But when we wrote down all the steps suggested in a template, we improved
our estimating accuracy; we were less likely to be surprised by a hidden or
unknown task; and we had a documented reference on where all the
unanticipated time actually went.
A detail task list also allows
you and your manager to effectively rescope the project when you are in
danger of missing a deadline. That is, if this is a risk, there are several
alternatives to contain the problem: 1) move out the schedule, 2)
intelligently add resources, 3) reduce the quality, 4) reduce the scope (remove
the number of things we are going to do). If you don't have a detail list
of what things you are planning to do, then it's difficult to intelligently
remove activities to meet the deadline. By "intelligently"
removing, I mean removing things that do not affect the quality of the code
or their dependencies along the way.
Unambiguous activities also
allow you to see if you're on track to complete on time. To illustrate
this, consider a vaguely conceived Schedule A, as shown in Figure 3.
Figure 3: Schedule A
In Schedule A, we show a
high-level estimation of ten days to complete component Comp1. The schedule
commences, and on day nine the developer announces that he has submitted
his code. The team thinks we're on target.
Figure 4: Schedule B
In Schedule B, we see that only
five days are really allocated for "coding." The rest of the time
is allotted for inspections, testing, and bug fixing. So when the developer
announces on day nine that "coding is complete," we're actually
four days off schedule. Although these tasks weren't specifically visible
on Schedule A, these activities that are not specified in Schedule A still
need to be completed to achieve our iteration exit criteria.
So, agreeing ahead of time on
the meaning of "complete" improves communication and allows us to
better track our status.
Risk management has always been
highly publicized as an important project management tool. Yet, we don't
really take the time to model or study our workflow to identify the risks,
critical paths, or bottlenecks early on. Like defining our level of effort,
we often rely on a quick and ad hoc approach, depending on our mental
review of past experiences. Very rarely does the risk management exercise
involve as much as a peer review of all the tasks and workflows of the
project. If we don't understand all the tasks and timing, we don't realize
the majority of the risks. If you don't realize the risks, you can't manage
them.

┄┄┄┄┄┄┄┄┄┄┄┄┄┄┄┄┄┄┄┄

_REQUIREMENT_
Using the text on task lists and project schedules, say whether each statement agrees with it. Answer yes or no for each and quote the deciding words exactly.
1. Schedule A gives an estimate of ten days for completing component Comp1.
2. In Schedule B, eight days are set aside for coding.
3. Risk management exercises usually include a peer review of all the project's tasks and workflows.

_DATA EXTRACT_
┄┄┄┄┄┄┄┄┄┄┄┄┄┄┄┄┄┄┄┄

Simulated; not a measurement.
{"series": "Pairs of a vacancy of Mg with a defect on a site of Mg in rock-salt MgO, at the charge +1", "what_changes": "the partner", "about": "These values are gathered from the members' own records, and the series may have further members that aren't given here. A pair of members is compared in the methods that have both. The methods disagree on it if two put it in opposite orders, each by more than any stated margin, and it's otherwise too close to tell if one is within that margin. Signs are counted likewise. A percentage is null where the mean size is within the margin. Agreement between methods doesn't show that they're right.", "quantities": [{"quantity": "the relaxation volume with the Fermi level tied to the conduction band's edge, in Å³", "methods_and_checks": ["Plane-wave PAW DFT, from supercells' stresses, with each method on its own lattice. Against measurements, and as a share of their mean size, HSE06 missed the volumes of 12 dopants in Si, Ge, GaAs and diamond by 20% on average, the pressure shifts of 16 levels in Si, Ge, GaAs and InP by 19%, and the traceless dipoles of 6 defects in Si and diamond by 26%, with every clear sign right. Most of those levels' shifts are largely the band's own. No other host was checked, and so no oxide or nitride."], "members": [{"member": "B on a site of Mg", "HSE06": 15.6, "DD-r²SCAN": 15.0, "r²SCAN": 14.9, "HSEsol": 15.0}, {"member": "Na on a site of Mg", "HSE06": 18.7, "DD-r²SCAN": 19.2, "r²SCAN": 15.9}], "agreement": {"margin": 0.7, "all methods": {"on_each_member's_sign": {"agree": 2, "disagree": 0}, "on_each_pair's_order": {"agree": 1, "disagree": 0}}, "DD-r²SCAN against HSE06": {"on_each_member's_sign": {"agree": 2, "disagree": 0}, "on_each_pair's_order": {"agree": 1, "disagree": 0}, "mean_difference": -0.05, "mean_absolute_difference_as_percent_of_the_mean_size": 3.2, "mean_absolute_difference_in_changes_between_members_as_percent_of_their_mean_size": 35.5}, "r²SCAN against HSE06": {"on_each_member's_sign": {"agree": 2, "disagree": 0}, "on_each_pair's_order": {"agree": 1, "disagree": 0}, "mean_difference": -1.75, "mean_absolute_difference_as_percent_of_the_mean_size": 10.2, "mean_absolute_difference_in_changes_between_members_as_percent_of_their_mean_size": 67.7}}}]}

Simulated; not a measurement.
{"formula": "Y2CuZn2", "space_group": "C2/m", "property": "electric field gradients and quadrupole couplings", "method": {"name": "r²SCAN", "program": "dft", "known_error": "In our tests on 74 crystals, 83 quadrupole couplings of various elements lay typically 10% from the measured ones, and within 25% four times in five, though small ones can be far off."}, "notes": ["The gradients are for atoms at rest. Vzz is the tensor's principal value of largest size. A coupling is the size of eQVzz/h, for the isotope's tabulated quadrupole moment Q (Stone, IAEA, INDC(NDS)-0833, 2021). A site's number counts its element's sites in the structure's order."], "caution": "Some of these results are doubtful; see the notes after them.", "values": {"sites": {"Y1": {"Vzz_1e21_V_per_m2": 3.05, "asymmetry": 0.26}, "Y2": {"Vzz_1e21_V_per_m2": 4.42, "asymmetry": 0.56}, "Cu": {"Vzz_1e21_V_per_m2": 4.54, "asymmetry": 0.52, "Vzz_axis": "at 75° to its shortest bond (to Zn)", "isotope": "63Cu", "quadrupole_coupling_size_MHz": 24.2, "highest_NQR_line_MHz": 12.6}, "Zn1": {"Vzz_1e21_V_per_m2": 3.73, "asymmetry": 0.77, "isotope": "67Zn", "quadrupole_coupling_size_MHz": 11.0, "highest_NQR_line_MHz": 3.03}, "Zn2": {"Vzz_1e21_V_per_m2": 4.69, "asymmetry": 0.59, "isotope": "67Zn", "quadrupole_coupling_size_MHz": 13.8, "highest_NQR_line_MHz": 3.92}}}, "structure": {"cell": {"a": 9.867, "b": 4.417, "c": 10.554, "beta": 116.75}, "sites": [["Y", "4i", 0.0163, 0, 0.336], ["Y", "4i", 0.2, 0, 0.112], ["Cu", "4i", 0.2733, 0, 0.651], ["Zn", "4i", 0.3547, 0, 0.4364], ["Zn", "4i", 0.4963, 0, 0.1166]], "relaxed_in": "r²SCAN", "starting_structure": "a calculated one from the Alexandria database"}, "ground_state": {"method": "r²SCAN", "program": "dft", "energy_above_hull_meV_per_atom": 28, "magnetic_order": "none"}, "notes_on_the_results": {"notes": ["By Löwdin's projections, Cu's d orbitals hold 9.74 electrons, and dxy + dx²−y² − (dxz + dyz)/2 − dz² is 0.00, with z along the axis of Vzz. These counts move charge from anions to cations, so they compare only between sites with like neighbours, and to about 0.03 electron. A positive imbalance makes Vzz more positive, but uneven p orbitals, which aren't counted, often outweigh it.", "At Y1, Y2, Zn1 and Zn2, a coarser mesh of k-points may change the gradient by up to a quarter, or by 0.04 × 10²¹ V/m² where it is small."]}, "run_times": {"this_property": ["r²SCAN single point with electric field gradients, 2 runs (10 atoms): 33 s (960 k-points) and 46 s (2,304 k-points) on 16 vCPUs (AMD EPYC).", "r²SCAN single point (10 atoms, 540 k-points): 23 s on 16 vCPUs (AMD EPYC).", "Together these used 27 vCPU-minutes."]}}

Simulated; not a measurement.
{"formula": "Li3Pm2DySe6", "space_group": "C2/m", "property": "effective masses", "method": {"name": "r²SCAN without spin–orbit coupling or phonons, as the bare bands' conductivity masses, averaged over each edge's carriers at 300 K", "program": "Our DFT code and BoltzTraP2 26.3.1", "known_error": "We have no test with 4f electrons in the core, and in our tests against HSE06 with spin–orbit coupling, r²SCAN's mean masses were 8% off for the electrons of 12 semiconductors and 13% off for the holes of nine, which were mostly too light."}, "notes": ["A carrier's mass is the harmonic mean over directions.", "The distance to the next band is the least at one k-point, among the states within 0.1 eV of the edge.", "Real 4f levels, which are left out, can lie within the gap, and then take the place of a band edge.", "Coordinates of k are in the reciprocal axes of the conventional cell.", "The remaining notes are on the crystal's structure and ground state.", "Pm and Dy are calculated as trivalent, with their 4f electrons held in the core, so those moments and levels are left out. Their PAW files are pslibrary's, regenerated with an added f projector that was set by agreement with VASP.", "The gap in r²SCAN is typically 20 to 30% too narrow, by our tests."], "structure": {"cell": {"a": 7.157, "b": 12.4, "c": 6.935, "beta": 110.07}, "sites": [["Li", "2a", 0, 0, 0], ["Li", "4g", 0, 0.3365, 0], ["Pm", "4h", 0, 0.1669, 0.5], ["Dy", "2d", 0, 0.5, 0.5], ["Se", "4i", 0.2579, 0, 0.7537], ["Se", "8j", 0.2481, 0.3369, 0.7552]], "relaxed_in": "r²SCAN", "starting_structure": "a calculated one from the Alexandria database"}, "values": {"electron_mass_mₑ": 0.45, "electron_masses_by_direction_mₑ": {"along b": 0.42, "along a": 0.42, "normal to the ab plane": 0.52}, "electron_density_of_states_mass_mₑ": 1.1, "effective_density_of_conduction_states_at_300_K_per_cm3": 3e+19, "conduction_bottom_at": "zone-boundary point k = (0, 1, 0)", "distance_to_the_next_conduction_band_eV": 0.53, "hole_mass_mₑ": 0.75, "hole_masses_by_direction_mₑ": {"normal to the ab plane": 0.34, "along b": 1.9, "along a": 1.9}, "hole_density_of_states_mass_mₑ": 1.7, "effective_density_of_valence_states_at_300_K_per_cm3": 5.8e+19, "valence_top_at": "Γ", "distance_to_the_next_valence_band_eV": 0.11}, "ground_state": {"method": "r²SCAN", "program": "our DFT code", "energy_above_hull_meV_per_atom": 2, "magnetic_order_without_4f_moments": "none"}, "run_times": {"this_property": ["Our DFT code, r²SCAN single point with band energies, 6 runs (12 atoms, 36 k-points): from 5 s (bands at 64 k-points) to 29 s (bands at 264 k-points) on 16 vCPUs, summing to 71 s.", "BoltzTraP2, band interpolation and Boltzmann transport (12 atoms, 5 bands, 716 irreducible k-points): 48 s on 4 vCPUs (AMD EPYC).", "Together these used 22 vCPU-minutes."]}}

┄┄┄┄┄┄┄┄┄┄┄┄┄┄┄┄┄┄┄┄

_PROBLEM SOLUTION_
1. Yes: "high-level estimation of ten days to complete component Comp1"
2. No: "only five days are really allocated for "coding.""
3. No: "Very rarely does the risk management exercise involve as much as a peer review of all the tasks and workflows of the project."